Groupon's founder Andrew Mason opens the filing with a letter addressed to "potential stockholders" sharing his business philosophy: "Life is too short to be a boring company."
Writing about the roller-coaster ride his company has been on since launching three years ago, Mason warns that Groupon's path will have "twists and turns, moments of brilliance and other moments of sheer stupidity." The company may make financial sacrifices in pursuit of "ambitious bets on our future that distract us from our current business."
It's a letter reminiscent of the "owner's manual" Google (GOOG, Fortune 500) included in its IPO filing back in 2004. Co-founders Larry Page and Sergey Brin cautioned shareholders that they would manage for the long haul, not the short term, and shared their now-famous "Don't be evil" mission.
"We aspire to make Google an institution that makes the world a better place," they wrote. The filing's playful touches included its unusual maximum offering price: $2,718,281,828, a multiple of the mathematical constant e. It's a number that's irrational -- and transcendental.
Groupon's 31-year-old founder threaded similar whimsy throughout his company's filing. Groupon's goal is to "create experiences for our customers that make today different enough from yesterday to justify getting out of bed," he wrote.
Exhibit A: Grouspawn, described in the filing as "a foundation we created that awards college scholarships to babies whose parents used a Groupon on their first date." It has a website helpfully illustrating how Groupon members can get from step one ("fertilize") to step 3, "get rich off child."
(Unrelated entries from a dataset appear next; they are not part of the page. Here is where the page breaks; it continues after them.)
DFT results

BiF2Cl (Cmcm), (001) surface, 14.3 Å film; optB86b-vdW (remark: doubtful: it includes the strain energy of another functional's geometry); specific surface energy 0.48 J/m2
Zr₄NbN₅ (No. 166), neutral Zr vacancy (V_Zr) (site 1 of 2), supercell size: 30 atoms; HSE12; density of states within about 0.4 eV of the Fermi energy 0.246 states/eV per atom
Calculated properties

monoclinic ZrO2 [P21/c], As-for-Zr substitution, charge -2, spin 1/2, about C1 symmetry, nucleus: Zr with 7 O at 2.06 to 2.28 Å, 3.16 Å from the atom with the most spin by HSE06 (remark: this charge is never the stable one; the isotropic part is numerically unsure by about 3 MHz; the isotropic part lacks core polarization) -> ⁹¹Zr principal hyperfine coupling constant of smallest magnitude 4.61 MHz, intermediate-magnitude principal value of the ⁹¹Zr hyperfine tensor 5.19 MHz, A(⁹¹Zr) principal value (largest in magnitude) 5.90 MHz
Computed values

According to PBEsol, the (001) face of Hf₂CoN₂ (space group I4/mmm, No. 139) (17.4 Å film) has a mean nearest-neighbour distance of 2.043 Å, a z_max − z_min of the slab's atomic positions of 15.53 Å and a shortest interatomic contact of 1.914 Å. At the PBEsol level, a slab model of the (0001) surface of VCo₃ (about 14 Å thick, with Ni for the outermost Co) shows a mean nearest-neighbour distance of 2.392 Å, a vertical height h between the lowest and highest atoms of 11.93 Å and a distance from a substituent to the closest unsubstituted atom of the slab of 2.445 Å. According to HSE06, the (11-20) surface of GeHfO3 (space group R3m) (8.6 Å film) has a mean nearest-neighbour distance of 1.883 Å, a z_max − z_min of the slab's atomic positions of 10.14 Å and a shortest interatomic contact of 1.789 Å. According to r2SCAN, the (112̄0) face of SrNiCu₂ (space group R3m, No. 160) (4.1 Å film) has a mean nearest-neighbour distance of 2.447 Å, a z_max − z_min of the slab's atomic positions of 2.147 Å and a shortest interatomic contact of 2.295 Å. At the r2SCAN level, the (110) face of Ta₅WMo₄ (space group P4/mmm, No. 123) (9.0 Å film) shows a mean nearest-neighbour distance of 2.732 Å, a z_max − z_min of the slab's atomic positions of 6.794 Å and a shortest interatomic contact of 2.705 Å. At the r2SCAN level, the (001) surface of CsTlTeSe2 (space group C2/m) (9.0 Å film) shows a mean nearest-neighbour distance of 2.916 Å, a z_max − z_min of the slab's atomic positions of 8.646 Å and a shortest interatomic contact of 2.581 Å. According to r2SCAN, the (010) face of zinc diphosphide (ZnP₂) (space group Pna2₁, No. 33) (10.2 Å film) has a mean nearest-neighbour distance of 2.227 Å, a z_max − z_min of the slab's atomic positions of 8.997 Å and a shortest interatomic contact of 2.084 Å. According to r2SCAN, the (001) face of Ba₃Ag₄Sn₂ (space group C2/m, No. 12) (9.3 Å film) has a mean nearest-neighbour distance of 2.987 Å, a z_max − z_min of the slab's atomic positions of 6.772 Å and a shortest interatomic contact of 2.668 Å.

It's in keeping with the irreverent tone Mason has always set for Groupon. The company joked about raising like, a billion dollars in its official announcement of one of the largest financing rounds in tech-industry history, and responded to a lawsuit with a blog post joking about high-school gossip and a cabbage-patch doll heisted by one of Mason's former classmates.
Scattered amongst the quips in the IPO filing were some more serious tidbits of previously unannounced news:
- Groupon's chief technology officer, Ken Pelletier, followed ex-President Rob Solomon out the door. He left the company on March 23, one day after Solomon's departure.
- Solomon's successor, former Google executive Margo Georgiadis, is Groupon's highest-paid executive officer, with a base annual salary of $500,000 -- significantly more than the $575 a year Mason currently collects. She is also eligible for a $500,000 annual bonus, but the big money will come on the back-end: Georgiadis was granted 1.1 million restrict stock shares that will vest over the next five years. Groupon immediately vested 300,000 of the shares.
- Most of the $1 billion Groupon raised last year went to cash out company executives and early investors, who sold off some of their holdings for $31.59 per share. Andrew Mason collected $10 million from the sale, and ex-CTO Pelletier took home $8 million. Funds controlled by co-founder Eric Lefkofsky cashed out a whopping $319 million.